Breaking and entering repetitively clearly doesn't pay

Hertfordshire Mercury, 13th April 1918


At Herts Quarter Sessions, George Clues (45), a fireman, was charged with breaking and entering the office of the Bishop’s Stortford Industrial Co-operative Society and stealing six pennyworth of postage stamps, and further with having in his possession a jemmy on 31st March.

He pleaded guilty.

Mr J.H. Murphy, for the prosecution, said that at 3.30 a.m. on Easter Sunday, there being no air raid on, a Constable patrolling found the defendant ‘taking cover’ outside a jeweller’s shop.  He went through the defendant’s clothing and found a jemmy in his possession.  He also had a pair of cotton gloves which were useful for preventing the detection of finger prints.  There were also some stamps on the defendant.

The policeman took the defendant to the Police Station and, on Monday morning, he was remanded by one of the Justices.
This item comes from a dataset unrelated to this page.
Surrogate-model predictions for real and hypothetical materials (not calculations):

With ML-r²SCAN+rVV10, we obtain for Na₆CaBr₈ in Fm3̄m, #225 a m_h* of 2.85 m_0. With ML-r²SCAN+rVV10, we obtain for zinc antimonite (ZnSb₂O₄) in C2/m, #12 a m_h* of 1.60 m_0. Calculations on RaGeF₆ in F4̄3m, #216 with ML-r2SCAN meta-GGA yield a m_h* of 7.9 m_0. With ML-r2SCAN meta-GGA, we obtain for Li₆SbS₅At in P1, #1 a m_h* of 1.85 m_0. Calculations on ZnAl₄P₂Se₄ in C222, #21 with ML-r²SCAN+rVV10, without spin-orbit coupling, averaged at 300 K, over all directions yield a mean hole effective mass m_h* of 0.93 m_0. Calculations on PbMnCl6 in C2/c with ML-r²SCAN+U+rVV10 yield a m_h* of 3.3 m_0. With ML-r2SCAN meta-GGA, we obtain for Ca₂Hf₃MgSb₆O₁₈ in P1̄, #2 a m_h* of 3.06 m_0. Calculations on Ba3CaP2N6 in Pc with ML-r2SCAN meta-GGA yield a m_h* of 2.09 m_0. With ML-r2SCAN meta-GGA, we obtain for Ag₃Y₃SnS₈ in R3̄m, #166 a m_h* of 0.72 m_0. Calculations on Cs₂AlGaPo₄ in Immm, #71 with ML-r2SCAN meta-GGA yield a m_h* of 0.80 m_0. With ML-r2SCAN meta-GGA, we obtain for Cs₂Ca₂(CO₃)₃ in I2₁3, #199 a m_h* of 14.2 m_0. With ML-r²SCAN+rVV10, we obtain for BaLaAgSe₃ in Cmcm, #63 a m_h* of 0.98 m_0.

On the Tuesday morning when the shops were opened, it was found that at some time after Saturday night these premises had been broken into with violence and the marks were identical with the implement found on the defendant.  Stamps were missed from the premises.  Mr Murphy read out a long list of previous convictions, several for shop breaking.

Mr St John Morrow, for the defence, said that in view of the defendant’s record, it was difficult to put his case in a favourable light, but he called attention to the fact that his last conviction was in 1915, and that since then he had endeavoured to lead an honest life.

A sentence of 12 months’ hard labour was imposed.